- _WHAT THE TASK ASKS_
Please set down every record exactly as it appears below.
BEGIN LISTED RECORDS
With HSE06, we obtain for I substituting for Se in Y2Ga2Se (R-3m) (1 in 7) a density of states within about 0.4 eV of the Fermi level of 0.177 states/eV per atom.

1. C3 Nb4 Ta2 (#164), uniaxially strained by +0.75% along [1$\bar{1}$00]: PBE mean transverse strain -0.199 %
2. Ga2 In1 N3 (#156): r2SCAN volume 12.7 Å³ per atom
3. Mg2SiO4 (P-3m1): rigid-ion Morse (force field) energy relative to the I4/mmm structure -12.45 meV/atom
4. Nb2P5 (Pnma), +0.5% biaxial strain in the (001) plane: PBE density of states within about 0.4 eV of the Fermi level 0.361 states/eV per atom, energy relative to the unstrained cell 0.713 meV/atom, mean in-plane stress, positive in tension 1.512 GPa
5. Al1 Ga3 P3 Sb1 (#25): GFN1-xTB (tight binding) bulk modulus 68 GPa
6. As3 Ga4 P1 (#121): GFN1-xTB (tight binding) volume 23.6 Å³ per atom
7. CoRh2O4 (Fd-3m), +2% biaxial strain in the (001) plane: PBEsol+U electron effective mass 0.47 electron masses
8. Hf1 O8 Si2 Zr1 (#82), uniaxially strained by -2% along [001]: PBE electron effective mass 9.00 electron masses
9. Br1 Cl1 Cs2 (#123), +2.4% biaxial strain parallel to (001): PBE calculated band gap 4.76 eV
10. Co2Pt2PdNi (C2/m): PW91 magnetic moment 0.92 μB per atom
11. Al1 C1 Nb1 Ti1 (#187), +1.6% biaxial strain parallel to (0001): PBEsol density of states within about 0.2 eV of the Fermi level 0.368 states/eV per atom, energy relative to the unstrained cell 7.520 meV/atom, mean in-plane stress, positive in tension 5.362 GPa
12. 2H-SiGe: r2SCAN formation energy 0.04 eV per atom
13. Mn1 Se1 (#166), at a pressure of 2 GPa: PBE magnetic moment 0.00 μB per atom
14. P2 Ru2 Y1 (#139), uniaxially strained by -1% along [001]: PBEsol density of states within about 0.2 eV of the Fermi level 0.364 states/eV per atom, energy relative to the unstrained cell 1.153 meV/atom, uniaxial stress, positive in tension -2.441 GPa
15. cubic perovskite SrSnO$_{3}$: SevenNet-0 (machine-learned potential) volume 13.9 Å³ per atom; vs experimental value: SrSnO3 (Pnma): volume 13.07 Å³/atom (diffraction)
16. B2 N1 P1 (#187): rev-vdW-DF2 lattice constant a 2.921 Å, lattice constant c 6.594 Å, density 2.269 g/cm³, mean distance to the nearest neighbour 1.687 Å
END LISTED RECORDS
- _REPLY TO THE EXERCISE_
With HSE06, we obtain for I substituting for Se in Y2Ga2Se (R-3m) (1 in 7) a density of states within about 0.4 eV of the Fermi level of 0.177 states/eV per atom.

1. C3 Nb4 Ta2 (#164), uniaxially strained by +0.75% along [1$\bar{1}$00]: PBE mean transverse strain -0.199 %
2. Ga2 In1 N3 (#156): r2SCAN volume 12.7 Å³ per atom
3. Mg2SiO4 (P-3m1): rigid-ion Morse (force field) energy relative to the I4/mmm structure -12.45 meV/atom
4. Nb2P5 (Pnma), +0.5% biaxial strain in the (001) plane: PBE density of states within about 0.4 eV of the Fermi level 0.361 states/eV per atom, energy relative to the unstrained cell 0.713 meV/atom, mean in-plane stress, positive in tension 1.512 GPa
5. Al1 Ga3 P3 Sb1 (#25): GFN1-xTB (tight binding) bulk modulus 68 GPa
6. As3 Ga4 P1 (#121): GFN1-xTB (tight binding) volume 23.6 Å³ per atom
7. CoRh2O4 (Fd-3m), +2% biaxial strain in the (001) plane: PBEsol+U electron effective mass 0.47 electron masses
8. Hf1 O8 Si2 Zr1 (#82), uniaxially strained by -2% along [001]: PBE electron effective mass 9.00 electron masses
9. Br1 Cl1 Cs2 (#123), +2.4% biaxial strain parallel to (001): PBE calculated band gap 4.76 eV
10. Co2Pt2PdNi (C2/m): PW91 magnetic moment 0.92 μB per atom
11. Al1 C1 Nb1 Ti1 (#187), +1.6% biaxial strain parallel to (0001): PBEsol density of states within about 0.2 eV of the Fermi level 0.368 states/eV per atom, energy relative to the unstrained cell 7.520 meV/atom, mean in-plane stress, positive in tension 5.362 GPa
12. 2H-SiGe: r2SCAN formation energy 0.04 eV per atom
13. Mn1 Se1 (#166), at a pressure of 2 GPa: PBE magnetic moment 0.00 μB per atom
14. P2 Ru2 Y1 (#139), uniaxially strained by -1% along [001]: PBEsol density of states within about 0.2 eV of the Fermi level 0.364 states/eV per atom, energy relative to the unstrained cell 1.153 meV/atom, uniaxial stress, positive in tension -2.441 GPa
15. cubic perovskite SrSnO$_{3}$: SevenNet-0 (machine-learned potential) volume 13.9 Å³ per atom; vs experimental value: SrSnO3 (Pnma): volume 13.07 Å³/atom (diffraction)
16. B2 N1 P1 (#187): rev-vdW-DF2 lattice constant a 2.921 Å, lattice constant c 6.594 Å, density 2.269 g/cm³, mean distance to the nearest neighbour 1.687 Å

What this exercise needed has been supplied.